[This post has been updated as of 1:23 pm on October 13, 2004.]
In "My Stance, and I'm Sticking With It," Michael Blowhard wonders whether staying home on election day would send a message to the political classes:
I have to admit that what I'm really hoping to see is the nonvoting percentage of the electorate grow so huge that the political class is forced to ask themselves if maybe, just maybe, they're doing something wrong. If only dramatically tumbling CD sales can shake up the music business, perhaps only nose-diving voter-participation figures can wake up our political class. Too bad we aren't offered a "none of the above" option in the voting booth -- a reform I'd genuinely like to see enacted.I think staying home would send a message to the political parties: Your strategy is working.
Apart from the presidential race and the odd Senate race, through the magic of gerrymandering, the web of campaign finance "reform" laws and the crazy patchwork quilt of ballot access laws, our two main political parties have done all they can to ensure that most of our elections aren't competitive. (See "Suppose They Gave an Election and Nobody Came?"). So if we all stayed home, we'd just be doing our part to implement their strategy of rendering elections obsolete.
I've thought about this and believe I have hit upon the answer. I'm going to form a new political party called the "None of the Above" party. Our simple non-partisan platform will consist solely of doing anything we can to attack the anti-democratic laws, policies and procedures utilized by the Democrats and Republicans to maintain their oligopoly.
Each election, our vote tallies would help quantify the dissatisfaction I sense many voters feel. It might even send a message to the establishment, though I doubt they'd take it constructively.
Meanwhile, we'd plug along, implementing our platform wherever we could. As we succeed in opening up elections in particular jurisdictions, I expect our party members in those jurisdictions would leave us for partisan political parties that more closely match their own preferences.
After all, once you have a true choice, you no longer have any reason to vote None of the Above.
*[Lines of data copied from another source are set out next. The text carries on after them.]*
Task: estimate the DFT (PBE) result for the (110) face of TiNb2CN2 [I4mm, No. 107] (t_film = 6.6 Å).
Answer: mean nearest-neighbour distance 2.106 Å, film thickness measured between the outermost atomic centers 4.709 Å and shortest nearest-neighbor distance 2.017 Å

Q: What does PBE0 give for N_O in RbCuO [I4/mmm, No. 139] (dopant: N, 25%)?
A: The computed HOMO-LUMO gap is 2.634 eV, the total spin moment per cell is 1 μB and the largest local magnetic moment (spin contribution) is 0.456 μB.

Q: What does DFT (PBEsol) give for In_Ge (4-fold site) in gamma-Ge3N4 [Fd-3m, No. 227] (dopant: In, 16.7%)?
A: The total spin moment per cell is 0.999 μB and the largest local magnetic moment (spin contribution) is 0.140 μB.

Task: estimate the revPBE result for neutral Ir_Rh in RhIrO4 [Cmmm, No. 65] (supercell size: 24 atoms, reference: pure elements) (remark: doubtful: it includes the strain energy of another functional's geometry).
Answer: formation energy 0.17 eV

Q: What does DFT (PBE) give for the (010) face of anticotunnite Na2S (t_film = 8.6 Å)?
A: The CBM depth below vacuum is 2.08 eV.

Q: What does DFT (PBEsol) give for ordered Sn0.2Si0.3Ge0.5 [C2, No. 5]?
A: The cell volume per atom is 23.8 Å3/atom.

Q: What does DFT (PBE) give for the (111) surface of Tl2WCl6 [Fm-3m] (5.8 Å film)?
A: The mean nearest-neighbour distance is 2.568 Å, the film thickness measured between the outermost atomic centers is 2.713 Å and the shortest nearest-neighbor distance is 2.380 Å.

Q: What does DFT-LDA give for V4ON3 [Pm-3m]?
A: The ΔHf is -1.55 eV per atom.

In experiments on CV2 (Pbcn), a = 4.567, b = 5.744, c = 5.026 Å (diffraction, on the paper's own axes). In experiments on CV2 (phase not stated), the density is 5.75 g/cm³ (specific gravity).
Q: What does DFT (PBE) give for CV2 [Pbcn, No. 60]?
A: The cell parameter a is 4.546 Å, the unit-cell parameter b is 5.729 Å, the unit-cell edge length c is 5.028 Å, the ρ_calc is 5.777 g cm⁻³, the mean nearest-neighbour distance is 2.008 Å and the shortest nearest-neighbor distance is 2.008 Å.

Q: What does vdW-DF-C09 give for neutral Vac_Ag (next to 6 Ag and 3 Se) in KAg3Se2 [C2/m, No. 12] (supercell size: 36 atoms, reference: pure elements) (remark: doubtful: it includes the strain energy of another functional's geometry)?
A: The formation energy is 1.00 eV.

Q: What does DFT (PBE) give for Br_Se (site 2 of 3) in ordered MoS0.5Se1.5 [P3m1, No. 156] (1 of 12 replaced) (remark: doubtful: it includes the strain energy of another functional's geometry)?
A: The energy of substitution is 1.27 eV.

Q: What does PET-OMAD-S (machine-learned potential) give for B3C6P2N [P1, No. 1]?
A: The cell volume per atom is 7.4 Å3/atom.

Q: What does MS2 give for a neutral As vacancy (site 3 of 5) in Al4BAs5 [Cm] (30-atom cell, from the pure elements) (remark: doubtful: it includes the strain energy of another functional's geometry)?
A: The formation energy is 3.90 eV.

Q: What does DFT-LDA give for Ge substituting for Ga (site 5 of 5) in Ga5AlN6 [P3m1] (1 in 20)?
A: The computed largest gap near EF is 1.974 eV and the computed HOMO-LUMO gap is 0.000 eV.

Task: estimate the PBE+D3(BJ) result for W2MoS3Se3 [Cm, No. 8].
Answer: average interlayer spacing 6.264 Å

Task: estimate the DFT (PBEsol) result for the (100) face of GaPO4 [I-4, No. 82] (t_film = 7.4 Å).
Answer: mean nearest-neighbour distance 1.590 Å, film thickness measured between the outermost atomic centers 6.734 Å and shortest nearest-neighbor distance 1.461 Å

Task: estimate the optB86b-vdW result for ordered MoS0.25Te1.75 [Pm, No. 6].
Answer: density of states N(E) averaged over approximately EF ± 0.4 eV 0.360 states/eV per atom

Task: estimate the DFT (PBEsol) result for the (10-10) face of Hf3CN2 [P6_322, No. 182] (t_film = 9.4 Å).
Answer: work function Φ 3.82 eV

Q: What does HSE06@PBE give for P-AuBr?
A: The computed energy gap is 2.45 eV.

Task: estimate the PBE+D3(BJ) result for a sheet of SnPtS2Se2 [Pm] (3 layers).
Answer: computed minimum vertical band gap 0.837 eV

Q: What does MACE-MPA-0 (machine-learned potential) give for the (001) face of Ta2NbGe3Si3 [C2, No. 5] (t_film = 6.7 Å)?
A: The specific surface energy is 1.61 J m-2.

Task: estimate the WC result for a sheet of α-PbO [P4/nmm] (3 layers).
Answer: CBM depth below vacuum 2.37 eV

Q: What does DFT (PBEsol) give for P substituting for Si (site 6 of 8) in Ge3Si4 [Imm2] (1 in 16)?
A: The cell parameter a is 3.929 Å, the unit-cell parameter b is 3.920 Å, the unit-cell edge length c is 38.37 Å, the avg. dopant–NN distance (4 neighbors) is 2.341 Å and the volume change per atom is -0.706 %.

Task: estimate the RPBE result for the (100) face of rutile GeO2 (t_film = 8.8 Å).
Answer: CBM depth below vacuum 5.83 eV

UPDATE: A commenter at 2Blowhards pointed out that "Brewster's Millions," a Richard Pryor movie from the 1980s, used something like this None of the Above idea. If so, I only wonder why no one's thought to implement it yet. We've had 20 years to work out the kinks. And then I found this page advocating a none-of-the-above ballot line item, so I guess someone has thought about implementing it and now I'm left wondering why the hell I bother to post anything if everyone's already thought of everything.